We had come to see the zebras that had taken the Chobe – Nxai Pan migration route. These zebras spend the harshest of the dry months around the Caprivi Strip in northeastern Namibia, as well as on the Chobe River floodplain, which forms the Namibia–Botswana border. When the rains begin in early December, they begin their journey southward. The journey is mostly in a direct linear path, but some zebras take less direct routes. About two to three weeks later, they arrive in Nxai Pan National Park, where they disperse throughout the area for about three months. The females give birth during this time, and the pan is dotted with countless playful zebra foals.
We discovered that there was much more to see than just the zebras while exploring the pan. Large groups of giraffes gracefully undulated towards the acacia bushes, while herds of white-faced springbok, sometimes thousands strong, stretched out across the pan. The playful young males twisted and levered each other with their horns, practising for later, when such skills would become important for establishing dominance and breeding rights. Shy bat-eared foxes, with their oversized ears, walked quietly, listening for insects. A male and female ostrich protectively shepherded their flock of young, and several desert-adapted elephants ambled across the pan remarkably quietly, given their size.

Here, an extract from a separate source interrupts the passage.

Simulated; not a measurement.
{"formula": "SrCaBi", "space_group": "P4/nmm", "property": "magnetic ground state among collinear orders", "method": {"name": "r²SCAN+rVV10", "program": "dft", "known_error": "On metals with no moment on V to Ni or in an f shell in our tests, it told rightly whether a magnet has a net moment or is an antiferromagnet in 4 of 7, gave moments to 7 of 18 that have no magnetic order, and made weak magnets' moments several times too large. Its competing phases and elements may have used any of our builds. Put on one zero, their energies agreed within 0.13 meV per atom in nine of ten, but about one magnetic run in fifty ended in another state."}, "notes": ["The moments are spins alone, and a site's is that within a sphere whose radius is about 0.4 of its atom's shortest bond.", "The values with spin–orbit coupling rest on a further run, with no atom moved and the spins started along c. All the others leave it out.", "The polarisation is averaged over about 0.1 eV."], "caution": "Some of these results are doubtful; see the notes after them.", "structure": {"origin_choice": 2, "cell": {"a": 4.879, "c": 8.927}, "sites": [["Sr", "2c", 0.25, 0.25, 0.3514], ["Ca", "2a", 0.75, 0.25, 0], ["Bi", "2c", 0.25, 0.25, 0.7398]], "relaxed_in": "r²SCAN+rVV10", "starting_structure": "a calculated one from the Alexandria database"}, "values": {"magnetic_order": "ferromagnetic", "kind_of_order_is_decided_in_this_method": false, "net_moment_μB_per_formula_unit": 0.99, "magnetisation_T": 0.11, "site_moments_μB": {"Sr": 0.12, "Ca": 0.23}, "spin_polarisation_at_fermi_level_percent": 86, "with_spin_orbit": {"sizes_of_spin_moments_μB": {"Ca": 0.23}, "net_spin_moment_μB_per_formula_unit": 0.99}, "without_it_on_the_same_k_points": {"sizes_of_spin_moments_μB": {"Ca": 0.23}, "net_spin_moment_μB_per_formula_unit": 0.99}, "list_of_orders": [{"order": "parallel spins", "energy_meV_per_magnetic_atom": 0}, {"order": "spins opposed in all of the Ca–Ca pairs at 8.92 Å", "energy_meV_per_magnetic_atom": 1.0}, {"order": "no moments", "energy_meV_per_magnetic_atom": 117}]}, "ground_state": {"method": "r²SCAN+rVV10", "program": "dft", "energy_above_hull_meV_per_atom": 66}, "notes_on_the_results": {"notes": ["By their coarse meshes of k-points, the list's energies can be several meV off.", "The crystal lies 66 meV per atom above another structure of this formula, one from our own calculations in space group I4/mmm.", "The magnetic order is undecided, since the lowest states are too close to rank with confidence. One of them has opposed spins and no net moment, and the values are for another. DFT often gives a metal weak moments that the real one lacks, so this one's may not be real.", "No state is clearly lower than this one, of those found from nine collinear starts. The list's distances and energies, per Sr or Ca atom, are from rougher runs with fewer k-points, on the structure relaxed from parallel spins. With the two compared states relaxed and with the full k-points, the best other state lies 0.1 meV per Sr or Ca atom lower. That is so slight that parallel spins are shown by convention."]}}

The elephants here are sometimes called the ‘ghosts of Nxai Pan’ because the white clay from the fossil pan sticks to their skin, giving them a whitish-grey hue. We searched for the famous black-manned Kalahari lions and cheetah, whose speed is perfectly suited to the flat expensive landscape, but saw only their tracks in the sand.
The zebra’s home in Nxai Pan and the camp from where we based ourselves during our visit, the African Bush Camp’s Migration Expeditions camp, are all temporary homes that only exist seasonally. The camp is eco-sensitive and comprises four Meru-style canvas tents, each with comfortable beds and en-suite bathrooms with basins and bucket showers. The spacious dining and lounge tent has a chef who conjures up incredible meals given the remoteness of the location, so we never felt as if we were “roughing it” despite being in the remote wilds of Nxai Pan.
Botswana’s zebra migration is one of Africa’s best-kept secrets. The chance to see thousands of zebras moving across the raw Botswana landscapes is an experience that few travelers ever get to experience, but it is definitely worth it.